Child-Lanning and his friend Walt sat in lawn chairs behind Morris. To their right was a goat pen with three residents: Pretty Saro, Tupelo, and Flora. Until recently, Morris and Child-Lanning built things for a living; the goat pen was their handiwork.

But a few months ago, following the success of Radial Gate (Pitchfork reviewed it positively, and The Guardian put it on a best-of-2023 list alongside the likes of Lana Del Rey and Lil Yachty), both quit their day jobs. This month, Sluice set out on their first headlining tour. 

“We’re both figuring out what being a quote-unquote full-time musician would be like,” Morris said, now sitting beside Child-Lanning. From the vantage of our lawn chairs, with the afternoon sun on the meadow grass, being a full-time musician didn’t look so bad: archery, fresh air, a few goats. (“It’s like sitting at the beach,” Walt quipped.) 

The whole music thing has not all been a beach for Morris, though. When he was younger, he imagined a future for himself as a working musician; he studied music technology at UNC-Asheville, where he met future collaborator Alli Rogers (who performs as Alli Blois and engineered Radial Gate) and the members of Wednesday. But by his midtwenties, Morris was “explicitly in a state of despair about music.” When he released his first album as Sluice, in 2019, he defiantly posted it online with no promotion: “art for art’s sake.” 

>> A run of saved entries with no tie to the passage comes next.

At the MS-PBEl level, an Ag dopant on a Cu site (Ag_{Cu}) in AlCuTi (space group I4mm) (substitution level 1/9) (remark: doubtful: it includes the strain energy of another functional's geometry) shows an energy of substitution of 0.41 eV.

According to r2SCAN+rVV10, a Cu dopant on a Pd site (Cu_{Pd}) (5-fold site) in Sn2Pd4Mg (space group R-3m) (substitution level 1/16) has an energy of substitution of 1.00 eV.

At the HSE06 level, Te substituting for S (site 3 of 4) in In5S7 (space group C2/m) (1 in 21) shows an energy of substitution of 0.64 eV.

According to WC, a Sn dopant on an In site (Sn_{In}) (site 5 of 5) in AlIn5As6 (space group Pm) (substitution level 1/10) (remark: doubtful: it includes the strain energy of another functional's geometry) has an energy of substitution of 0.70 eV.

According to PET-MAD-S 1.6 (machine-learned potential), a Si dopant on a B site (Si_{B}) (site 6 of 6) in B6As5Sb (space group Pm) (substitution level 1/24) has an energy of substitution of 0.51 eV.

According to PBEsol, a C dopant on a N site (C_{N}) (next to 4 Ti and 2 W) in W2Ti2N3 (space group I4/mmm) (substitution level 1/15) has an energy of substitution of 1.42 eV.

According to r2SCAN+D3(BJ), an As dopant on a S site (As_{S}) (site 2 of 7) in Nb2Hf2S7Te (space group Cm) (substitution level 1/14) has an energy of substitution of 1.78 eV.

According to PBEsol, Zn substituting for Cd (site 3 of 3) in MgCd6Te7 (space group Cm) (1 in 12) (remark: doubtful: it relaxed to a cell whose proportions differ from the given one's by over 8%) has an energy of substitution of 0.03 eV.

At the HSE06+D3(BJ) level, a P dopant on a Sb site (P_{Sb}) (next to 4 Se and 2 Te) in Bi4Sb2Se4Te5 (space group P1) (substitution level 1/4) shows an energy of substitution of 0.89 eV.

At the r²SCAN level, a Mn dopant on a Ge site (Mn_{Ge}) in hexagonal GeO2 (substitution level 1/9) shows an energy of substitution of 1.01 eV.

At the r²SCAN level, an Al dopant on an In site (Al_{In}) (site 2 of 3) in In5Ag2 (space group I4/mmm) (substitution level 1/25) shows an energy of substitution of 0.34 eV.

According to HSE06, a Br dopant on a S site (Br_{S}) (site 1 of 3) in PdTi4S8 (space group C2/m) (substitution level 1/16) (remark: doubtful: it includes the strain energy of another functional's geometry) has an energy of substitution of 0.22 eV.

Radial Gate’s positive reception has been “incredibly validating,” Morris says—especially among fellow musicians in North Carolina’s lively scene, of which he has become an integral part. When he’s not performing as Sluice, Morris plays in the Durham band Fust and in Weirs, his and Child-Lanning’s experimental-folk duo. 

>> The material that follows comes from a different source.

Calculated properties

r2SCAN-D4//ωB97X-D3(BJ) predicts that the gas-phase dissociation GaMe(iPr) → Ga(iPr) + CH3 (remark: not checked against measurements) has a bond dissociation energy at 0 K of 1.49 eV. r2SCAN-D4//ωB97X-D3(BJ) gives the W(CO)₂(NH₃) + CO dissociation channel of the isolated W(CO)₃(NH₃) molecule (remark: not checked against measurements) a bond dissociation energy at 0 K of 3.22 eV. B2GP-PLYP-D3(BJ)//ωB97X-D3(BJ) gives the gas-phase dissociation AlH2(OSiMe3) → AlH(OSiMe3) + H (remark: not checked against measurements) a bond dissociation energy at 0 K of 3.49 eV. ωB97M-V//ωB97X-D3(BJ) gives the removal of one fluorine atom from an isolated ScFCl₂ molecule to leave ScCl₂ (remark: not checked against measurements; unsure, as CCSD(T) disagrees) a bond dissociation energy at 0 K of 6.68 eV. CCSD(T)//ωB97X-D3(BJ) gives the gas-phase dissociation TMDSO → (CH3)2SiHOSi(CH3)2 + H (parent molecule: 1,1,3,3-tetramethyldisiloxane) (remark: not checked against measurements) a bond dissociation energy at 0 K of 4.03 eV. r2SCAN-D4//ωB97X-D3(BJ) gives the removal of one chlorine atom from an isolated ScCl₂I molecule to leave ScClI (remark: not checked against measurements) a bond dissociation energy at 0 K of 5.20 eV. r2SCAN-D4//ωB97X-D3(BJ) gives the gas-phase dissociation ZnMe(StBu) → Zn(StBu) + CH3 (remark: not checked against measurements) a bond dissociation energy at 0 K of 2.90 eV. CCSD(T)//ωB97X-D3(BJ) predicts that the gas-phase dissociation AlH(nPr) → Al(nPr) + H (remark: not checked against measurements) has a bond dissociation energy at 0 K of 1.98 eV. ωB97M-V//ωB97X-D3(BJ) predicts that the gas-phase dissociation Ta(NtBu)(NMe2) → Ta(NtBu) + NMe2 (remark: not checked against measurements) has a bond dissociation energy at 0 K of 3.66 eV. ωB97M-V//ωB97X-D3(BJ) gives the gas-phase dissociation PdH(acac) → PdH + acac (acac: acetylacetonato) (remark: not checked against measurements) a bond dissociation energy at 0 K of 2.41 eV. PBE0-D3(BJ)//ωB97X-D3(BJ) gives the gas-phase dissociation SiMe(OMe)3 → Si(OMe)3 + CH3 (remark: not checked against measurements) a bond dissociation energy at 0 K of 3.99 eV. B2GP-PLYP-D3(BJ)//ωB97X-D3(BJ) predicts that the gas-phase dissociation WF6(PMe3) → WF6 + PMe3 (remark: not checked against measurements) has a bond dissociation energy at 0 K of 0.71 eV. r2SCAN-D4//ωB97X-D3(BJ) predicts that the gas-phase dissociation Si(O)HBr → SiOBr + H (remark: not checked against measurements) has a bond dissociation energy at 0 K of 3.29 eV. B2GP-PLYP-D3(BJ)//ωB97X-D3(BJ) predicts that the gas-phase dissociation SbCl2(NMe2) → SbCl2 + NMe2 (remark: not checked against measurements) has a bond dissociation energy at 0 K of 2.44 eV. r2SCAN-D4//ωB97X-D3(BJ) predicts that the gas-phase dissociation AlH2(SiMe3) → AlH(SiMe3) + H (remark: not checked against measurements) has a bond dissociation energy at 0 K of 3.30 eV. ωB97M-V//ωB97X-D3(BJ) gives the gas-phase dissociation HfEt(NMe2) → HfEt + NMe2 (remark: not checked against measurements; the spin-orbit correction may lower a closed shell slightly too much) a bond dissociation energy at 0 K of 3.93 eV.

“A rich community is something that I’ve been wanting for a long time,” he explains, “and I feel like it exists, which I’m incredibly grateful for.” 

In December, Sluice opened for Asheville’s Angel Olsen at a packed Haw River Ballroom. It was the last day of the tour, and when I spoke to Morris, shortly before the show, he confessed to feeling a little exhausted. Thirty minutes later, none of that was evident. Morris and his bandmates—Child-Lanning on bass, Sullivan on drums, and Libby Rodenbough on fiddle—worked the crowd into a trance with “Ostern,” Radial Gate’s instrumental opener, which builds slowly toward a sublime conflux. Morris and Sullivan grinned at each other. The audience looked on, rapt and remarkably quiet.

Haw River Ballroom, a converted cotton mill on the bank of the Haw, was a fitting venue for Sluice. A sluice, like a mill, is “something very industrial, and kind of ugly, that has to do with something very natural and very beautiful and very lifegiving,” Morris tells me. ”Exploring where those lines can blur a little bit is interesting.” That night, while Morris sang about spillways and swimming, river water slid by in the darkness at a rate of 100 cubic feet per second. 

The songs on Radial Gate tend to inhabit messy riparian ecosystems where the human and the nonhuman converge, where beer cans get caught in cattails. “I’ve had no revelations in the wilderness,” Morris admits on “Acts 9:3”—maybe because wilderness has become somewhat of a fantasy in the Anthropocene. 

In the same song, Morris is walking toward Damascus when Jesus appears in a flash of light. Here’s the catch: It’s basically a true story, like all of Sluice’s songs. It turns out that Morris was hiking on the Appalachian Trail toward Damascus, Virginia, near the border with Tennessee, and the Jesus character was actually a guy who stopped at a trail crossing to chat, share a couple beers, and offer Morris some oxycodone. The flash of light was the guy’s Ram truck glinting in the sun. 

When the truth is as interesting as it is, “we should just say exactly what happened,” Morris insists. “There’s no reason to obfuscate that.” The real world is never pure in Sluice’s wry but sincere songs, but it is always beautiful.